The most important thing to remember is that children are ALWAYS affected when there is abuse in the home, even if they do not observe or experience it personally.

by Dave Decker M.A.

 

SOME MYTHS ABOUT CHILDREN AND ABUSE IN THE HOME

  • If the children don't see or experience the abuse, they have no feelings about it and are not affected by it
    ...in fact, simply witnessing abuse and violence can have significant damaging and traumatic effects; they still feel the tension and stress in the household and this influences who they are and how they relate to the world around them.
  • Parents should "protect" their children by not talking honestly and openly about the abuse that is occurring
    ...e.g. why it actually happens, how it affects others, what it means, who is really responsible
  • Children are resilient and will recover from the effects of coming from an abusive home on their own
    ...i.e. the mistaken notion that they don't need any help from "outsiders"

TASKS TO CARRY OUT
**A)** What does the text on children and abuse in the home say that children still feel in the household?
**B)** List the three myths given in the text on children and abuse in the home, leaving out the remarks that follow each one.

DATA SHOWN

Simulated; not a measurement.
{"formula": "YAlS3", "space_group": "Pnma", "property": "surface energy and band edges", "of": {"face": "(0 1 0)", "termination": "half a plane of Al, with S at 0.52 Å beneath it as cut"}, "method": {"name": "r²SCAN on a slab, with HSE06 for the band edges that are marked so", "program": "dft", "known_error": "In our tests on ten faces, ionisation energies were on average 0.4 eV off in HSE06 and 0.8 in r²SCAN, and up to 1.1 and 1.7 too low (MgO), and seven faces' affinities 0.3 and 0.4 eV off on average, and up to 0.9 and 1.2; the surface energy is untested."}, "notes": ["The band edges are the crystal's own, and leave out the face's states in the gap.", "The cut leaves half of one plane on each side, and a face that ends in a whole plane can have very different values.", "The cut breaks 14.1 Al–S (2.40 to 2.49 Å) and 9.4 Y–S (3.16 Å) bonds per nm², for the two new faces together.", "The slab is bare and stoichiometric. A learned potential (PET-OMat) chose its cut and starting positions, from which r²SCAN relaxed it, with its middle held. A reconstruction may have been missed.", "The remaining notes are on the crystal's structure and ground state.", "The gap in r²SCAN is typically 20 to 30% too narrow, by our tests."], "caution": "The crystal's structure or ground state is in some doubt; see the notes after the results.", "structure": {"cell": {"a": 6.794, "b": 9.048, "c": 6.255}, "sites": [["Y", "4c", 0.1012, 0.25, 0.4641], ["Al", "4a", 0, 0, 0], ["S", "4c", 0.4713, 0.25, 0.6239], ["S", "8d", 0.1841, 0.5578, 0.6836]], "relaxed_in": "r²SCAN", "starting_structure": "a calculated one from the Alexandria database", "slab": {"atoms": 60, "thickness_A": 27.1, "surface_cell": {"a": 6.25, "b": 6.79, "gamma": 90.0}}}, "values": {"surface_energy_J_per_m2": 0.78, "ionisation_energy_eV": 6.03, "electron_affinity_eV": 3.34, "ionisation_energy_hse06_eV": 6.36, "electron_affinity_hse06_eV": 3.17, "gap_at_face_eV": 2.56, "empty_surface_states_below_conduction_bottom_eV": 0.12, "tensile_surface_stress_averaged_over_directions_N_per_m": -0.4, "outer_atoms_move_out_from_slab_middle_A": {"Al": -0.52}}, "ground_state": {"method": "r²SCAN", "program": "dft", "energy_above_hull_meV_per_atom": 46, "magnetic_order": "none"}, "notes_on_the_results": {"notes": ["The remaining notes are on the crystal's structure and ground state.", "Another structure of this formula, one from Alexandria in space group Ama2, lies 8 meV per atom below the crystal."]}, "run_times": {"this_property": ["The learned potential PET-OMat, first guess at the structure, which DFT may not use (20 atoms): 13 s on 4 vCPUs (Intel Xeon).", "The learned potential PET-OMat, screening and relaxations of candidate slabs, 3 runs (at most 128 atoms): from 82 s (1 face) to 7.6 min (14 faces) on 16 vCPUs (Intel Xeon), summing to 11 min.", "r²SCAN relaxation in a fixed cell, 8 runs (cell with vacuum): from 11 s (40 atoms, 6 k-points, 5 steps) to 4.9 min (120 atoms, 4 k-points, 13 steps) on 16 vCPUs, summing to 13 min.", "r²SCAN single point, 10 runs (cell with vacuum): from 10 s (40 atoms, 12 k-points) to 80 s (120 atoms, 6 k-points) on 16 vCPUs, summing to 6.9 min.", "r²SCAN single point, 5 runs: from 14 s (20 atoms, 36 k-points) to 36 s (40 atoms, 4 k-points, cell with vacuum) on 4 vCPUs, summing to 1.8 min.", "r²SCAN single point with band energies, 4 runs (cell with vacuum): from 71 s (60 atoms, 12 k-points, bands at 14 k-points) to 4.5 min (120 atoms, 6 k-points, bands at 14 k-points) on 16 vCPUs (Intel Xeon), summing to 11 min.", "r²SCAN single point with band energies, 2 runs (20 atoms, bands at 1 k-point): 16 s (36 k-points) and 17 s (24 k-points) on 4 vCPUs (Intel Xeon).", "HSE06 single point with band energies (20 atoms, 36 k-points, bands at 4 k-points): 42 s on 16 vCPUs (Intel Xeon).", "HSE06 single point, 4 runs (cell with vacuum): from 45 s (40 atoms, 4 k-points) to 2.1 min (80 atoms, 2 k-points) on 16 vCPUs (Intel Xeon), summing to 5.6 min.", "Together these used 13 vCPU-hours.", "These runs were for 4 cuts of its faces together."]}}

TASK-BY-TASK SOLUTIONS
**A)** The tension and stress.

**B)**
- If the children don't see or experience the abuse, they have no feelings about it and are not affected by it
- Parents should "protect" their children by not talking honestly and openly about the abuse that is occurring
- Children are resilient and will recover from the effects of coming from an abusive home on their own